At no time did the plaintiffs abandon their position or acquiesce in the city's demand for payment. Compare Murphy v. Brilliant Co., 323 Mass. 526 , 530 (1948). Contrast Allen v. Plymouth, 313 Mass. 356 , 360 (1943). They have pressed their case through the courts on two prior
occasions. "The plaintiffs can hardly be said to have been remiss in their efforts to obtain relief." McRae v. Pope, 311 Mass. 500 , 507 (1942).
We take judicial notice, as a matter of common knowledge (see Hoosac Tunnel & Wilmington R.R. v. New England Power Co., 311 Mass. 667 , 671 ), that most students complete high school at the age of seventeen or eighteen. Taking notice also of G. L. c. 90, Section 8B, which provides that a student cannot obtain a learner's permit until he is at least sixteen, it is clear that there is a period of no more than two years during which most students can take on-the-road driver education training at the school. If they had waited out the completion of the judicial process they had instituted, the opportunity for such training would have passed them by. Having in mind the importance attributed by young people to obtaining a driver's license and given such time constraints, the plaintiffs were operating under a disadvantage serious enough to permit the conclusion that their payments were not voluntary. Compare Marconi Wireless Tel. Co. of America v. Commonwealth, 218 Mass. 558 , 562 (1914), reversed in part sub nom. Cheney Bros. v. Commonwealth, 246 U.S. 147 (1918); McRae v. Pope, 311 Mass. at 507-508; Kirchner v. Pittsfield, 312 Mass. at 345-346.
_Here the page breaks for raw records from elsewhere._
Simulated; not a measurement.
{"formula": "Sc2CuGa3", "space_group": "Pmm2", "property": "electric field gradients and quadrupole couplings", "method": {"name": "r²SCAN", "program": "dft", "known_error": "In our tests on 74 crystals, 83 quadrupole couplings of various elements lay typically 10% from the measured ones, and within 25% four times in five, though small ones can be far off."}, "notes": ["The gradients are for atoms at rest. Vzz is the tensor's principal value of largest size. A coupling is the size of eQVzz/h, for the isotope's tabulated quadrupole moment Q (Stone, IAEA, INDC(NDS)-0833, 2021). A site's number counts its element's sites in the structure's order."], "values": {"sites": {"Sc1": {"Vzz_1e21_V_per_m2": -2.0, "asymmetry": 0.2, "isotope": "45Sc", "quadrupole_coupling_size_MHz": 10.7, "highest_NQR_line_MHz": 2.27}, "Sc2": {"Vzz_1e21_V_per_m2": -2.25, "asymmetry": 0.24, "isotope": "45Sc", "quadrupole_coupling_size_MHz": 11.9, "highest_NQR_line_MHz": 2.55}, "Cu": {"Vzz_1e21_V_per_m2": 5.24, "asymmetry": 0.21, "Vzz_axis": "along a", "isotope": "63Cu", "quadrupole_coupling_size_MHz": 27.9, "highest_NQR_line_MHz": 14.0}, "Ga1": {"Vzz_1e21_V_per_m2": 5.96, "asymmetry": 0.74, "isotope": "69Ga", "quadrupole_coupling_size_MHz": 24.7, "highest_NQR_line_MHz": 13.4}, "Ga2": {"Vzz_1e21_V_per_m2": 8.59, "asymmetry": 0.8, "isotope": "69Ga", "quadrupole_coupling_size_MHz": 35.5, "highest_NQR_line_MHz": 19.5}, "Ga3": {"Vzz_1e21_V_per_m2": 5.24, "asymmetry": 0.29, "isotope": "69Ga", "quadrupole_coupling_size_MHz": 21.6, "highest_NQR_line_MHz": 11.0}}}, "structure": {"cell": {"a": 3.269, "b": 4.245, "c": 7.352}, "sites": [["Sc", "1a", 0, 0, 0], ["Sc", "1b", 0, 0.5, 0.4952], ["Cu", "1c", 0.5, 0, 0.3269], ["Ga", "1c", 0.5, 0, 0.6531], ["Ga", "1d", 0.5, 0.5, 0.1735], ["Ga", "1d", 0.5, 0.5, 0.8334]], "relaxed_in": "r²SCAN", "starting_structure": "a calculated one from the Materials Project"}, "ground_state": {"method": "r²SCAN", "program": "dft", "energy_above_hull_meV_per_atom": 31, "magnetic_order": "none"}, "notes_on_the_results": {"notes": ["By Löwdin's projections, Cu's d orbitals hold 9.70 electrons, and dxy + dx²−y² − (dxz + dyz)/2 − dz² is −0.06, with z along the axis of Vzz. These counts move charge from anions to cations, so they compare only between sites with like neighbours, and to about 0.03 electron. A positive imbalance makes Vzz more positive, but uneven p orbitals, which aren't counted, often outweigh it.", "At Sc1, Sc2, Ga1, Ga2 and Ga3, a coarser mesh of k-points may change the gradient by up to a quarter, or by 0.04 × 10²¹ V/m² where it is small.", "The remaining notes are on the crystal's structure and ground state.", "The crystal lies 31 meV per atom above another structure of this formula, one built by analogy with a form of Lu₂CuGa₃, in space group P3m1."]}, "run_times": {"this_property": ["r²SCAN single point with electric field gradients (6 atoms, 3,744 k-points): 27 s on 16 vCPUs (AMD EPYC).", "r²SCAN single point with electric field gradients (6 atoms, 1,848 k-points): 84 s on 4 vCPUs (Intel Xeon).", "r²SCAN single point (6 atoms, 880 k-points): 75 s on 4 vCPUs (Intel Xeon).", "Together these used 18 vCPU-minutes."]}}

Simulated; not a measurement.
{"formula": "Na2SrV4O12", "space_group": "P4/nbm", "property": "electric field gradients and quadrupole couplings", "method": {"name": "r²SCAN", "program": "dft", "known_error": "In our tests on 74 crystals, 83 quadrupole couplings of various elements lay typically 10% from the measured ones, and within 25% four times in five, though small ones can be far off."}, "notes": ["The gradients are for atoms at rest. Vzz is the tensor's principal value of largest size. A coupling is the size of eQVzz/h, for the isotope's tabulated quadrupole moment Q (Stone, IAEA, INDC(NDS)-0833, 2021). A site's number counts its element's sites in the structure's order.", "The remaining notes are on the crystal's structure and ground state.", "In a chromate or an alkali metal's vanadate, the gap in r²SCAN can be too wide, as four were by 15 to 23% in our tests."], "caution": "Some of these results are doubtful; see the notes after them.", "values": {"sites": {"Na": {"Vzz_1e21_V_per_m2": 0.95, "asymmetry": 0.02, "Vzz_axis": "towards a neighbouring O", "isotope": "23Na", "quadrupole_coupling_size_MHz": 2.39, "highest_NQR_line_MHz": 1.19}, "Sr": {"Vzz_1e21_V_per_m2": 4.05, "asymmetry": 0.0, "isotope": "87Sr", "quadrupole_coupling_size_MHz": 29.9, "highest_NQR_line_MHz": 4.98}, "V": {"Vzz_1e21_V_per_m2": -4.96, "asymmetry": 0.31, "isotope": "51V", "quadrupole_coupling_size_MHz": 6.23, "highest_NQR_line_MHz": 1.32}, "O1": {"Vzz_1e21_V_per_m2": 3.51, "asymmetry": 0.9, "isotope": "17O", "quadrupole_coupling_size_MHz": 2.18, "highest_NQR_line_MHz": 0.585}, "O2": {"Vzz_1e21_V_per_m2": -2.72, "asymmetry": 0.1, "isotope": "17O", "quadrupole_coupling_size_MHz": 1.68, "highest_NQR_line_MHz": 0.503}}}, "structure": {"origin_choice": 2, "cell": {"a": 10.561, "c": 4.97}, "sites": [["Na", "4e", 0, 0, 0], ["Sr", "2a", 0.25, 0.25, 0], ["V", "8l", 0.5332, 0.25, 0.5], ["O", "8m", 0.1326, 0.8674, 0.3451], ["O", "16n", 0.0529, 0.1818, 0.2651]], "relaxed_in": "r²SCAN", "starting_structure": "a measured one from the Crystallography Open Database"}, "ground_state": {"method": "r²SCAN", "program": "dft", "energy_above_hull_meV_per_atom": 0, "magnetic_order": "none"}, "notes_on_the_results": {"notes": ["Among the atoms of Na, Vzz lies along 4 different directions.", "Where the asymmetry is near 1, Vzz's sign and axis say little."]}, "run_times": {"this_property": ["r²SCAN single point with electric field gradients (38 atoms, 72 k-points): 11 s on 16 vCPUs (AMD EPYC)."]}}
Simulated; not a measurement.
{"formula": "Sb4Te3", "space_group": "R-3m", "property": "surface energy and work function", "of": {"face": "(0 0 0 1)", "terminations": ["Te, with Sb at 1.69 Å beneath it as cut", "Sb, with Sb at 1.53 Å beneath it as cut"]}, "method": {"name": "r²SCAN+rVV10 on a slab", "program": "dft", "known_error": "In our r²SCAN tests, work functions were 0.2 eV too low on average and up to 0.7 (37 faces of 16 crystals), and five elements' mean surface energies within 21% of measurement; compounds' are untested."}, "notes": ["The surface stress is rough: in our test on one face of a metal, it went from 0.8 to 1.9 N/m with the mesh and the thickness.", "Layers, chains or molecules can stay where the learned potential left them, with forces under the limit, so the outer atoms' moves are unsure.", "The cut breaks only long contacts, 18.7 Sb–Te (3.60 Å) per nm², for the two new faces together.", "The slab's two sides differ, so its energy and stress are their means, and any pair of numbers is in the order of the terminations.", "The slab is bare and stoichiometric. A learned potential (PET-OMat) chose its cut and starting positions, from which r²SCAN+rVV10 relaxed it, with its middle held. A reconstruction may have been missed, and no other thickness was tried.", "The values leave out spin–orbit coupling.", "The remaining notes are on the crystal's structure and ground state.", "The ground state's two gaps alone don't show whether spin–orbit coupling has inverted the bands."], "caution": "Some of these results are doubtful; see the notes after them.", "structure": {"cell": {"a": 4.304, "c": 42.137}, "sites": [["Sb", "6c", 0, 0, 0.1485], ["Sb", "6c", 0, 0, 0.2868], ["Te", "3a", 0, 0, 0], ["Te", "6c", 0, 0, 0.4201]], "relaxed_in": "r²SCAN+rVV10", "starting_structure": "a calculated one from the Materials Cloud three-dimensional crystals database, as copied in the data set Massive Atomic Diversity", "slab": {"atoms": 7, "thickness_A": 14.0, "surface_cell": {"a": 4.3, "b": 4.3, "gamma": 120.0}}}, "values": {"mean_surface_energy_J_per_m2": 0.2, "work_function_eV": null, "mean_tensile_surface_stress_averaged_over_directions_N_per_m": 0.7, "outer_atoms_move_out_from_slab_middle_A": [{"Te": -0.01}, {"Sb": 0.02}]}, "ground_state": {"method": "r²SCAN+rVV10", "program": "dft", "energy_above_hull_meV_per_atom": 6, "magnetic_order": "none"}, "notes_on_the_results": {"notes": ["The crystal has next to no gap, but the slab has one of 0.34 eV, and its Fermi level is taken at the middle of that. So its levels are unreliable, and aren't given as values.", "The remaining notes are on the crystal's structure and ground state.", "The ground state's bands, in r²SCAN+rVV10, touch or overlap only slightly, and that functional can close a real gap."]}, "run_times": {"this_property": ["The learned potential PET-OMat, first guess at the structure, which DFT may not use (7 atoms): 8 s on 4 vCPUs (AMD EPYC).", "The learned potential PET-OMat, screening and relaxations of candidate slabs, 3 runs (at most 128 atoms): from 37 s (1 face) to 2.7 min (15 faces) on 16 vCPUs, summing to 4.5 min.", "r²SCAN+rVV10 relaxation in a fixed cell, 3 runs (cell with vacuum): from 52 s (7 atoms, 81 k-points, 5 steps) to 7.1 min (28 atoms, 27 k-points, 7 steps) on 16 vCPUs, summing to 15 min.", "r²SCAN+rVV10 single point (7 atoms, 169 k-points, cell with vacuum): 39 s on 4 vCPUs (AMD EPYC).", "r²SCAN+rVV10 single point, 5 runs: from 19 s (7 atoms, 845 k-points) to 3.5 min (28 atoms, 52 k-points, cell with vacuum) on 16 vCPUs, summing to 7.0 min.", "r²SCAN+rVV10 single point with band energies (7 atoms, 169 k-points, bands at 16 k-points, cell with vacuum): 48 s on 4 vCPUs (AMD EPYC).", "Together these used 7.0 vCPU-hours.", "These runs were for 3 cuts of its faces together."]}}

This case resembles B & B Amusement Enterprises, Inc. v. Boston, 297 Mass. 307 (1937). In both, the sum in question was paid for a service the defendant was under a duty to provide. As a practical matter, the plaintiffs in both cases were obliged to submit to the defendants' demands for payment or forgo benefits to which they were entitled. Accordingly, the plaintiffs here, as was the plaintiff in B & B Amusement, were "justified in taking the course which [they] did take as the simplest way out of the difficulty, and . . . [they] were not bound first to resort to litigation in order to avoid the imputation of having paid voluntarily." Id. at 308. The plaintiffs are not prevented from obtaining relief because by paying the fees they complied with the law as interpreted by the city.
Compare Marconi Wireless Tel. Co. of America v. Commonwealth, 218 Mass. at 563.
However, as alluded to earlier in this opinion, the judgment must be changed as to form. As it stands, payment is to be made in full to the three named plaintiffs and no reference is made to its eventual distribution to the members of the class. The judgment is to be vacated and a new judgment entered providing for the distribution to each member of the class who qualifies therefor of his or her pro rata share, as such amount is computed after the payment of attorney's fees and expenses and for the return to the defendant of any unclaimed amount. The precise form of the judgment is to be settled in the Superior Court after affording the parties an opportunity to be heard.
[Note 1] The other named plaintiffs were Rose Johnson and Harold B. Bonaparte. The action was brought on behalf of a class, certified by the judge, that was composed of some 1,234 members.